As reported by Reuters, the Robinhood crypto trading platform targets a valuation of $35 billion in its IPO that is will take place in the U.S.
This public offering has already become one of the most highly expected ones this year. The company plans to go public after a confrontation between hedge funds from Wall Street and the new gen of retail investors (including crypto investors) over Gamestop shares, which took place several months ago.
Previously, the Robinhood app was targeting a higher evaluation – up to $40 billion.
Robinhood seeks up to $35 bln valuation in mega U.S. IPO https://t.co/EzCNCCsgD2 pic.twitter.com/FaUSXoADFE— Reuters Business (@ReutersBiz) July 19, 2021
Robinhood plans to raise $2.3 billion
The company will offer around 55 million shares during its public offering, hoping to raise more than $2.3 billion from that event.
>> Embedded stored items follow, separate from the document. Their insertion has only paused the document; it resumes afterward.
Relaxed crystal structures

Ni2ZrSn (Fm-3m), relaxed in r2SCAN+rVV10:
{"group": "Fm-3m", "cell": {"a": 6.243}, "sites": [["Zr", "4a", 0, 0, 0], ["Sn", "4b", 0.5, 0.5, 0.5], ["Ni", "8c", 0.25, 0.25, 0.25]]}

ZrNi (Cmcm), relaxed in r2SCAN+rVV10:
{"group": "Cmcm", "cell": {"a": 3.253, "b": 9.988, "c": 4.034}, "sites": [["Zr", "4c", 0, 0.3617, 0.25], ["Ni", "4c", 0, 0.0831, 0.25]]}

Ni2ZrSi (P63/mmc), relaxed in r2SCAN+rVV10:
{"group": "P6_3/mmc", "cell": {"a": 3.94, "c": 8.106}, "sites": [["Zr", "2c", "1/3", "2/3", 0.25], ["Si", "2a", 0, 0, 0], ["Ni", "4f", "1/3", "2/3", 0.5802]]}

ZrNiCuAl (F-43m), relaxed in r2SCAN+rVV10:
{"group": "F-43m", "cell": {"a": 6.122}, "sites": [["Zr", "4a", 0, 0, 0], ["Al", "4b", 0.5, 0.5, 0.5], ["Ni", "4c", 0.25, 0.25, 0.25], ["Cu", "4d", 0.75, 0.75, 0.75]]}

MgZrNiZn (F-43m), relaxed in r2SCAN+rVV10:
{"group": "F-43m", "cell": {"a": 6.334}, "sites": [["Zr", "4a", 0, 0, 0], ["Mg", "4b", 0.5, 0.5, 0.5], ["Ni", "4c", 0.25, 0.25, 0.25], ["Zn", "4d", 0.75, 0.75, 0.75]]}

ZrNiBeZn (F-43m), relaxed in r2SCAN+rVV10:
{"group": "F-43m", "cell": {"a": 5.969}, "sites": [["Zr", "4a", 0, 0, 0], ["Zn", "4b", 0.5, 0.5, 0.5], ["Ni", "4c", 0.25, 0.25, 0.25], ["Be", "4d", 0.75, 0.75, 0.75]]}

According to the filing, around 2.63 million of those stocks are going to be offered by the app's founders and the CFO. The funds obtained from that will not go to Robinhood's accounts.
As for the shares, the price will be set between $38 and $42, as per a company rep cited by Reuters.
Up to 150 million of Class A common stock is going to be bought by Salesforce Ventures (an investment subsidiary of the Salesforce.com, Inc. software company) at the price set during the public offering.
The company announced its plans to conduct an IPO and filed the necessary documentation for it on July 1, as covered by U.Today.
Robinhood faced criticism for restricting GME trading
In late January, during the peak of the mania related to the me-stock trading (Gamestop), and the trading of other popular stocks, Robinhood, and a few other trading apps (TD Ameritrade, etc.) restricted the trading of GME, AMC and NOC when these shares reached their peak prices.
The Robinhood founders then explained that this was done to protect investors from possible damages. They were unable to buy any of these popular shares but could still sell them.
Crypto enthusiasts, including prominent Bitcoiner Max Keiser, David Portnoy and Barry Silbert, pointed out fairly that unlike stocks, nobody can restrict the trading of Bitcoin, Ethereum and other cryptocurrencies. It does not cease even on the weekend.
Recently, the Robinhood app added support for Dogecoin, and Elon Musk called this platform the biggest DOGE whale.